» **Work instructions**
• 1. Answer these questions using the text on debugging large data flows.
(a) What is the name of the visual and interactive tool that was built?
(b) Which module cleans location details in the customer table?
(c) Who is supposed to notice the erroneous record with an incorrect store location?
• 2. State whether each of the following agrees with the text on debugging large data flows, giving yes or no and quoting the words that decide it.
(a) Everyone who used the tool in the study was an advanced computer science student.
(b) Input data sources move through the data flow from right to left.
(c) The error in the join module is that an inner join took place instead of a left join.

» **Given text**
User study observations from how humans debug errors in large data flows
“Where are these errors in my output coming from?!” Findings errors in the outputs of the large data flows are a common issue. Large data flows ingest several datasets, which are processed through many code modules which are potentially written by multiple developers.
However, tracing the error back to its origin in the data flow is difficult:
- It is usually performed through trial and error.
- Each intermediate output must be analyzed because the error propagates throughout the data flow.
- A code module that is not the source of the error but propagates the error may be misidentified as the source of the error.
Given these challenges, we built a visual and interactive tool called WhyFlow that helps users identify the modules in the data flow that are propagating errors. After building WhyFlow, we ran a user study and we asked users to identify errors in small toy data flows.
While the users were given small toy data flows, we found it very interesting that even with a visual tool on a small toy data flow with simple errors, users, all of whom are advanced computer science students, had found these debugging tasks time-consuming to complete.
In this article, we want to go in-depth on the specific tasks we gave the users, go over them, and show why we believe debugging data flows stands to be a challenging thing to do even to this day.
A data flow contains code modules that process, transforms, and join the data. The input data sources flow through the data flow from left to right. This data flow joins two database tables, Customer and Store, and then towards the end of the data flow, it counts the number of people per location.
The Customer module reads in the customer table with their personal information such as location and the Store module reads in the store table that contains specific store information. The data flow cleans location details in the customer table with the ValidateLocation module and then the InnerJoinOnLocation module joins both tables by the current location field. Finally, the workflow counts how many matches exist within a certain location with the GroupbyLocationCount module.
Users who use the final outputs of a data flow for other purposes may catch erroneous outputs. Errors propagate into a data flow due to
- a faulty code module or
- an incorrect input, which is due to an upstream faulty code module.
Suppose a store manager notices that there is an erroneous record with a store location that is incorrect. The manager informs the developers so that the module propagating the error would be fixed. In this example, the data flow has an error in the join module, where a left join occurred instead of an inner join.

» **Provided material**
"kinetic_energy": "Dy 91%"}, {"frequency_cm-1": 163, "symmetry": "Ag", "relative_intensity": null, "raman_active": true, "kinetic_energy": "Se 89%"}, {"frequency_cm-1": 170, "symmetry": "B3u (∥ a)", "relative_intensity": 0, "raman_active": false, "kinetic_energy": "Dy 98%"}, {"frequency_cm-1": 173, "symmetry": "B1g", "relative_intensity": null, "raman_active": true, "kinetic_energy": "Se 78%"}, {"frequency_cm-1": 176, "symmetry": "B3u (∥ a)", "relative_intensity": 14, "raman_active": false, "kinetic_energy": "Se 83%"}, {"frequency_cm-1": 182, "symmetry": "B3g", "relative_intensity": null, "raman_active": true, "kinetic_energy": "Dy 50%, Se 47%"}, {"frequency_cm-1": 222, "symmetry": "B1u (∥ c)", "relative_intensity": 3, "raman_active": false, "kinetic_energy": "O 53%, Si 34%", "motion": "shifts SiO₄ groups"}, {"frequency_cm-1": 233, "symmetry": "B2u (∥ b)", "relative_intensity": 41, "raman_active": false, "kinetic_energy": "O 49%, Si 32%, Dy 17%", "motion": "shifts SiO₄ groups"}, {"frequency_cm-1": 235, "symmetry": "B2g", "relative_intensity": null, "raman_active": true, "kinetic_energy": "O 67%, Si 24%", "motion": "shifts SiO₄ groups"}, {"frequency_cm-1": 236, "symmetry": "B2g", "relative_intensity": null, "raman_active": true, "kinetic_energy": "O 74%, Si 20%", "motion": "shifts SiO₄ groups"}, {"frequency_cm-1": 247, "symmetry": "B1g", "relative_intensity": null, "raman_active": true, "kinetic_energy": "O 69%, Si 28%", "motion": "shifts SiO₄ groups"}, {"frequency_cm-1": 251, "symmetry": "B1u (∥ c)", "relative_intensity": 28, "raman_active": false, "kinetic_energy": "O 58%, Si 19%", "motion": "shifts SiO₄ groups"}, {"frequency_cm-1": 258, "symmetry": "B3u (∥ a)", "relative_intensity": 15, "raman_active": false, "kinetic_energy": "O 92%", "motion": "turns SiO₄ groups"}, {"frequency_cm-1": 259, "symmetry": "B1g", "relative_intensity": null, "raman_active": true, "kinetic_energy": "O 77%"}, {"frequency_cm-1": 260, "symmetry": "Au", "relative_intensity": null, "raman_active": false, "kinetic_energy": "O 90%", "motion": "turns SiO₄ groups"}, {"frequency_cm-1": 266, "symmetry": "B3g", "relative_intensity": null, "raman_active": true, "kinetic_energy": "O 75%"}, {"frequency_cm-1": 272, "symmetry": "Ag", "relative_intensity": null, "raman_active": true, "kinetic_energy": "O 71%, Si 17%", "motion": "shifts SiO₄ groups"}, {"frequency_cm-1": 278, "symmetry": "B2u (∥ b)", "relative_intensity": 4, "raman_active": false, "kinetic_energy": "O 62%, Si 33%", "motion": "shifts SiO₄ groups"}, {"frequency_cm-1": 281, "symmetry": "Au", "relative_intensity": null, "raman_active": false, "kinetic_energy": "O 68%, Dy 19%", "motion": "shifts SiO₄ groups"}, {"frequency_cm-1": 285, "symmetry": "B2g", "relative_intensity": null, "raman_active": true, "kinetic_energy": "O 95%", "motion": "turns SiO₄ groups"}, {"frequency_cm-1": 288, "symmetry": "B3u (∥ a)", "relative_intensity": 44, "raman_active": false, "kinetic_energy": "O 63%, Dy 19%", "motion": "shifts SiO₄ groups"}, {"frequency_cm-1": 298, "symmetry": "B1u (∥ c)", "relative_intensity": 0, "raman_active": false, "kinetic_energy": "O 95%", "motion": "turns SiO₄ groups"}, {"frequency_cm-1": 300, "symmetry": "B1g", "relative_intensity": null, "raman_active": true, "kinetic_energy": "O 82%, Si 17%", "motion": "turns SiO₄ groups"}, {"frequency_cm-1": 324, "symmetry": "Ag", "relative_intensity": null, "raman_active": true, "kinetic_energy": "O 91%", "motion": "stretches Dy–O"}, {"frequency_cm-1": 324, "symmetry": "B2u (∥ b)", "relative_intensity": 3, "raman_active": false, "kinetic_energy": "O 91%", "motion": "turns SiO₄ groups"}, {"frequency_cm-1": 325, "symmetry": "B3g", "relative_intensity": null, "raman_active": true, "kinetic_energy": "O 90%", "motion": "stretches Dy–O"}, {"frequency_cm-1": 331, "symmetry": "B2g", "relative_intensity": null, "raman_active": true, "kinetic_energy": "O 70%, Si 27%", "motion": "shifts SiO₄ groups"}, {"frequency_cm-1": 353, "symmetry": "B1g", "relative_intensity": null, "raman_active": true, "kinetic_energy": "O 73%, Si 24%", "motion": "stretches Dy–O"}, {"frequency_cm-1": 363, "symmetry": "Ag", "relative_intensity": null, "raman_active": true, "kinetic_energy": "O 93%", "motion": "bends SiO₄ groups"}, {"frequency_cm-1": 363, "symmetry": "B3g", "relative_intensity": null, "raman_active": true, "kinetic_energy": "O 93%", "motion": "bends SiO₄ groups"}, {"frequency_cm-1": 372, "symmetry": "B1u (∥ c)", "relative_intensity": 1, "raman_active": false, "kinetic_energy": "O 98%", "motion": "turns SiO₄ groups"}, {"frequency_cm-1": 382, "symmetry": "B2u (∥ b)", "relative_intensity": 0, "raman_active": false, "kinetic_energy": "O 96%", "motion": "turns SiO₄ groups"}, {"frequency_cm-1": 385, "symmetry": "Au", "relative_intensity": null, "raman_active": false, "kinetic_energy": "O 100%", "motion": "bends SiO₄ groups"}, {"frequency_cm-1": 400, "symmetry": "B3u (∥ a)", "relative_intensity": 0, "raman_active": false, "kinetic_energy": "O 98%", "motion": "bends SiO₄ groups"}, {"frequency_cm-1": 418, "symmetry": "B1u (∥ c)", "relative_intensity": 23, "raman_active": 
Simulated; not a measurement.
{"film": "amorphous In–Ga–Zn oxide (In:Ga:Zn = 10:1:1)", "defect": "one added H", "method": "Plane-wave PAW DFT in VASP 6.6.1, with the potentials In_d, Ga_d_GW, Zn, O and H, at 450 eV, in a periodic amorphous cell of about 72 metal atoms, made self-consistent at the one k-point (¼, ¼, ¼). Each run begins with a rough one in PBEsol, which in a charged cell gives a BRMIX warning, as it starts from neutral atoms. Every run is a single point at a structure that r²SCAN relaxed in our DFT code, in a cell that a learned potential had quenched. A defect's structure is a minimum from a search about one site. It needn't be the lowest there, nor its charge the stable one. The cell has one defect for about 100 O, and a uniform background cancels any charge. Its O are matched to the perfect film's by the least movement, which also names any vacant site, and a distance from the defect is from the nearest of that site and its H. The O K edge is the absorption of X-rays by one O's 1s electron, in the dipole approximation, as the mean of three polarisations. The cell is made self-consistent, without spin, with a whole 1s electron or half of one taken from that O and from the cell, in the meta-GGA r²SCAN or LAK. With that density held, the empty levels are found at four special k-points. A line's energy is its level, plus the cost in total energy of the whole hole in the same functional, plus one constant for each method, which puts crystalline ZnO's highest peak at 537.6 eV, the median of seven published spectra, which span 1.1 eV. Lines are Gaussians, 1 eV wide at half height, and there are no vibrations or excitations of a second electron. Everything is for 528 to 548 eV. The edge is where the cross-section first reaches 0.25 Mb, the mean energy is weighted by it, and a peak is a maximum that stands out by 3% of the highest. An initial-state shift is the depth of r²SCAN's 1s level with no hole, less the mean in the perfect cell. For that, the levels of the half of the atoms that lie furthest from the defect are aligned with the perfect cell's. The O is the hydroxyl's, or at a vacancy the one within 4 Å whose level the vacancy changes most, up or down. It's compared with the O at the same site of the perfect film. A film's spectrum would be the mean over all its O. In, Ga and Zn count as bonded to O within 2.65, 2.35 and 2.5 Å, and to H within 2.45, 2.2 and 2.25, and H to O within 1.3.", "film's_making": "The film is modelled by 7 cubic, periodic and stoichiometric cells of 177 atoms, with no surface and no hydrogen of their own. A learned potential cooled each from a melt, at 30 K/ps from 1,900 to 700 K, at no pressure. Most compositions were cooled more slowly, but those like this one then tend to crystallise. 1 more of this film's cells was dropped for beginning to crystallise. r²SCAN relaxed the cells to zero pressure, though a cube keeps a shear stress of about 1 GPa, and aged them: it put a vacancy (neutral, and +2) or a proton at each O, or a hydride beside each metal atom, relaxed, undid that and relaxed again, and kept any form that was over 0.04 eV lower with no O–O or metal–metal bond. A wider search can still find lower ones. A sputtered or ALD film isn't made so, and its structure may differ.", "known_errors": "At three sites in r²SCAN with a whole hole, a 3×3×3 mesh in place of the four k-points changed the cross-section by 1% on average, and moved the edge and peaks by at most 0.1 eV, though a faint peak can come or go. No larger cell was tried, and no second code has repeated a spectrum.", "lab_check": "Six measured peaks of crystalline β-Ga₂O₃, In₂O₃ and Mg(OH)₂ were compared with our nearest ones. On the scale that we had fixed beforehand, from the highest peaks of ZnO and MgO, r²SCAN's with a whole hole were 1.0 eV off on average, or 30% of the peaks' spacing, which misses our bar of 15%. That matched different peaks of MgO, so after seeing the spectra we set the scale here on ZnO alone. On it the miss is 0.5 eV (15%) with a whole hole in either functional, which is no fresh test. Half a hole does as well on the oxides, but gives no separate first peak in the hydroxide. The heights weren't checked, and we found no measured spectrum of a film like these or of a defect.", "series": "O K edges: added H atoms in amorphous In–Ga–Zn oxide (In:Ga:Zn = 10:1:1)", "cell": {"name": "cell 3, site 150", "atoms_with_no_defect": "In60 Ga6 Zn6 O105", "side_Å": 13.24, "film's_density_g/cm³": 6.57}, "charge": "+1", "hydrogen_is": "a hydroxyl", "atoms_within_4_Å_of_the_defect_or_described_below,_by_their_numbers_in_this_cell,_xyz_in_Å": "H 177: 0.00 0.00 0.00; O 82: -0.34 -0.10 -0.92; O 150: 1.21 0.71 1.04; Zn 70: 1.94 0.61 -0.78; O 164: 0.29 -2.29 0.78; In 22: -1.19 -2.08 -0.75; In 13: -0.16 2.20 1.43; In 23: -2.12 1.04 -1.36; In 26: 1.61 -0.89 2.26; O 146: -1.14 2.68 -0.42; O 154: -1.38 0.74 2.51; O 110: 2.38 -1.39 -1.13; O 102: -2.33 -1.65 1.04; Ga 65: -2.93 0.01 1.80; O 169: -2.32 -1.08 -2.41; O 77: -3.53 0.70 0.15; Zn 68: -0.92 -2.69 2.27; Zn 67: 1.53 -1.95 -2.69; O 98: 2.17 1.52 -2.62; O 118: 2.10 3.11 -0.30; O 95: -1.28 1.49 -3.26; In 9: 1.97 -3.26 0.15; O 112: 0.13 -3.24 -2.14; O 74: 3.11 -1.98 1.40; O 127: 0.21 -1.74 3.54", "about_this_form": ["The perfect film here is a lower form of the cell, to which the search for this defect led."], "O": "atom 82", "is": "a hydroxyl's O", "neighbours_(and_how_many_O_each_metal_has)": "In at 2.16 Å (6 O), In at 2.16 Å (6 O), Zn at 2.39 Å (5 O); H at 0.985 Å", "from_the_defect_Å": 0.98, "in_the_perfect_film": "Zn at 2.04 Å (5 O), In at 2.08 Å (5 O), In at 2.09 Å (6 O)", "moved_from_there_Å": 0.21, "initial-state_shift_in_r²SCAN_eV": 0.35, "of_which_the_change_from_the_perfect_film_eV": 1.04, "absorption_in_the_perfect_film": {"cross-section_in_Mb_at_every_0.5_eV_from_528_eV": {"r²SCAN, whole hole": "0.00 0.00 0.01 0.03 0.07 0.15 0.28 0.47 0.63 0.66 0.61 0.57 0.62 0.64 0.63 0.67 0.76 0.77 0.71 0.69 0.72 0.72 0.70 0.64 0.59 0.55 0.53 0.50 0.40 0.33 0.31 0.30 0.27 0.27 0.28 0.27 0.27 0.33 0.39 0.41 0.43", "r²SCAN, half a hole": "0.00 0.01 0.02 0.05 0.11 0.19 0.34 0.54 0.67 0.68 0.64 0.59 0.62 0.67 0.72 0.86 0.92 0.81 0.73 0.78 0.84 0.88 0.87 0.82 0.76 0.73 0.76 0.66 0.50 0.43 0.38 0.33 0.32 0.33 0.30 0.29 0.34 0.41 0.43 0.44 0.46", "LAK, whole hole": "0.00 0.00 0.01 0.03 0.08 0.16 0.28 0.47 0.60 0.62 0.60 0.58 0.63 0.64 0.62 0.65 0.75 0.76 0.69 0.67 0.69 0.68 0.66 0.61 0.57 0.53 0.50 0.49 0.41 0.33 0.31 0.29 0.27 0.26 0.27 0.27 0.28 0.33 0.39 0.41 0.43"}, "peaks_in_eV_(and_Mb)": {"r²SCAN, whole hole": "532.4 (0.67), 536.2 (0.78), 538.2 (0.73)", "r²SCAN, half a hole": "532.4 (0.69), 535.9 (0.92), 538.7 (0.89), 541.0 (0.76)", "LAK, whole hole": "532.5 (0.62), 536.2 (0.77)"}, "edge_eV": {"r²SCAN, whole hole": 530.92, "r²SCAN, half a hole": 530.74, "LAK, whole hole": 530.89}, "mean_energy_eV": {"r²SCAN, whole hole": 538.24, "r²SCAN, half a hole": 538.35, "LAK, whole hole": 538.24}}, "absorption_with_the_defect": {"cross-section_in_Mb_at_every_0.5_eV_from_528_eV": {"r²SCAN, whole hole": "0.00 0.00 0.00 0.00 0.00 0.00 0.00 0.02 0.04 0.10 0.18 0.32 0.51 0.67 0.76 0.84 0.88 0.90 1.03 1.20 1.25 1.06 0.81 0.74 0.78 0.78 0.72 0.63 0.55 0.50 0.44 0.38 0.33 0.33 0.34 0.33 0.31 0.31 0.33 0.34 0.35", "r²SCAN, half a hole": "0.00 0.00 0.00 0.00 0.00 0.01 0.02 0.04 0.08 0.12 0.20 0.31 0.47 0.62 0.67 0.66 0.66 0.70 0.80 0.96 1.06 1.04 0.99 1.03 1.11 1.11 1.04 0.93 0.84 0.79 0.65 0.51 0.44 0.43 0.41 0.39 0.37 0.39 0.40 0.41 0.42", "LAK, whole hole": "0.00 0.00 0.00 0.00 0.00 0.00 0.00 0.01 0.04 0.08 0.16 0.29 0.46 0.62 0.77 0.89 0.93 0.92 1.02 1.16 1.22 1.05 0.80 0.69 0.73 0.75 0.71 0.64 0.56 0.50 0.45 0.40 0.35 0.33 0.33 0.33 0.32 0.31 0.33 0.34 0.35"}, "peaks_in_eV_(and_Mb)": {"r²SCAN, whole hole": "537.9 (1.26), 540.3 (0.79)", "r²SCAN, half a hole": "538.2 (1.07), 540.2 (1.12)", "LAK, whole hole": "537.9 (1.22), 540.4 (0.75)"}, "edge_eV": {"r²SCAN, whole hole": 533.26, "r²SCAN, half a hole": 533.25, "LAK, whole hole": 533.38}, "mean_energy_eV": {"r²SCAN, whole hole": 539.3, "r²SCAN, half a hole": 539.88, "LAK, whole hole": 539.34}}, "change_from_the_perfect_film_eV": {"edge": {"r²SCAN, whole hole": 2.35, "r²SCAN, half a hole": 2.51, "LAK, whole hole": 2.49}, "mean energy": {"r²SCAN, whole hole": 1.06, "r²SCAN, half a hole": 1.53, "LAK, whole hole": 1.1}}, "run_times": ["r²SCAN ground state, with core levels and field gradients, in VASP, 2 runs (177 to 178 atoms): 689 to 755 s each on 16 vCPUs (AMD EPYC, Intel Xeon).", "r²SCAN single point with a core hole, and its absorption at that density, in VASP, 2 runs (177 to 178 atoms): 2,480 to 3,026 s each on 16 vCPUs (AMD EPYC, Intel Xeon).", "r²SCAN single point with half a core hole, and its absorption at that density, in VASP, 2 runs (177 to 178 atoms): 2,643 to 2,899 s each on 16 vCPUs (AMD EPYC, Intel Xeon).", "LAK single point with a core hole, and its absorption at that density, in VASP, 2 runs (177 to 178 atoms): 2,509 to 3,151 s each on 16 vCPUs (AMD EPYC).", "LAK ground state, with core levels and field gradients, in VASP, 2 runs (177 to 178 atoms): 618 to 719 s each on 16 vCPUs (AMD EPYC, Intel Xeon)."]}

» **Answers for the exercise**
• 1.
(a) WhyFlow
(b) The ValidateLocation module
(c) A store manager

• 2.
(a) Yes: "users, all of whom are advanced computer science students"
(b) No: "The input data sources flow through the data flow from left to right."
(c) No: "a left join occurred instead of an inner join"